When someone filters their Inbox to @mentioned, they still see notifications for comments and task activity where they were not actually @mentioned. Usually it’s because they’re a collaborator on the task—often because they were @mentioned once at some point in the past.

If I wasn’t specifically @mentioned in a comment or update, why does it show up when the Inbox is filtered to @mentioned? From a user perspective, an @mention feels intentional—like “this message is specifically for you.” When the filter includes other updates where that didn’t happen, people assume the filter is broken or meaningless.

This has become a recurring point of confusion for our team, so I’m trying to understand: Is this working as designed? If so, what’s the intended use of the @mentioned filter?
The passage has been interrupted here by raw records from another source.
Calculated properties

formula	symmetry	case	experimental value	functional	remark	result
MnFe3Si4	R3	-	-	PBEsol+DMFT	-	largest long-lived d-shell local moment in the paramagnetic state 0.526 μB; largest instantaneous d-electron local moment 1.871 μB
RbGaPH	P3m1	Ba_Rb defect, 1 in 9	-	AM05	doubtful: it includes the strain energy of another functional's geometry	substitutional energy 0.04 eV
MgPbF6	R-3	(11-20) surface plane, 10.6 Å film	-	r2SCAN	-	electron affinity (EA) 6.41 eV
HfTiAl4	F-43m	Zn_Al defect, 1 in 32	-	PET-OMAD-S (machine-learned potential)	-	substitutional energy -0.07 eV
Sr4Mg2In6Al7Cd	Amm2	middle pair	-	r2SCAN+rVV10	-	density of electronic states g(E) within roughly 0.4 eV on either side of the Fermi level 0.249 states/eV per atom
Cu2ZnSiS2Te2	Fmm2	-	-	PBEsol	-	atomic volume 21.6 A^3/atom
Pb2SSe	Pmmm	S_i (q = 0) defect, 24-atom cell	undoped PbS0.5Se0.5 (alloy, Fm-3m): band gap 0.33 eV (300 K)	HSE03	-	theoretical width of the largest electronic gap close to E_F 0.586 eV; theoretical gap between the highest occupied and lowest unoccupied levels 0.586 eV
Ba4As	R-3m	La_Ba defect (12-fold site), 1 in 28	-	r2SCAN	-	density of electronic states g(E) within roughly 0.4 eV on either side of the Fermi level 1.165 states/eV per atom
Ni6TiSi2Ge2	Amm2	-	-	PBEsol	-	density of electronic states g(E) within roughly 0.4 eV on either side of the Fermi level 0.570 states/eV per atom; mixing energy relative to Ni6TiGe4 and Ni6TiSi4 in the P-6m2 structure -12.02 meV/atom
W7MoN8	P2	neutral Mo-on-W antisite (site 3 of 4), 32-atom cell, from the pure elements	-	SevenNet-0 (machine-learned potential)	-	defect formation energy -0.47 eV
Sr2Cu	Pnma	-	-	PBEsol	-	density of electronic states g(E) within roughly 0.4 eV on either side of the Fermi level 0.821 states/eV per atom; Voigt–Reuss–Hill shear modulus 10.61 GPa; Young's modulus (Voigt–Reuss–Hill average) 26.35 GPa; ν_H 0.241; longitudinal sound velocity v_l (polycrystalline) 2.913 km s⁻¹; transverse wave speed c_T in a polycrystalline solid 1.701 km s⁻¹
ZnGa4As4S	R3m	-	-	MACE-MPA-0 (machine-learned potential)	-	lowest zone-center optical phonon frequency (negative if imaginary) 41.84 1/cm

Is there any plan to support a true “only show me new comments where I’m explicitly @mentioned” view?

Any clarification would be appreciated.

I’m assuming that since there’s no filter for “As collborator” that this is intentionally working that way, but I agree, it’s very confusing and there really should be a way to truly only display @mentions vs collaborator comments. I’m guessing it was designed this way because there are so many instances where people forget to directly tag someone when having a conversation in the comments so they don’t want users missing chats that are directed towards them.

I couldn’t find an example of an Inbox entry appearing when the @mention filter is on unless I was @mentioned somewhere in the thread. (No example of just being a Collaborator causing this filter match.)

If that’s the case, then I think it’s not confusing.

You could add a English Forum > Product Feedback request if you want another filter or option on this filter to show only new notifications where you’re @mentioned, not ones earlier in the thread.

Notes:

  • There’s also a For me standard filter that combines @mentiond and assigned to me, and
  • The tab @mentioned is just a regular tab, so you can rename it and/or change the filter applied, and thus make it confusing or clearer

Thanks,

Larry

I can see why that might have influenced the design—people don’t always explicitly @mention someone, so there’s a desire to avoid users missing messages that are effectively “for them.”

That said, I think this is where the confusion comes from. From a user’s perspective, filtering the Inbox to @mentioned implies intent: someone explicitly tagged me. When the filter also includes other activity simply because I’m a collaborator (often due to a historical @mention), it breaks that mental model and makes the filter feel unreliable.

I’ll take your advice and add a product suggestion!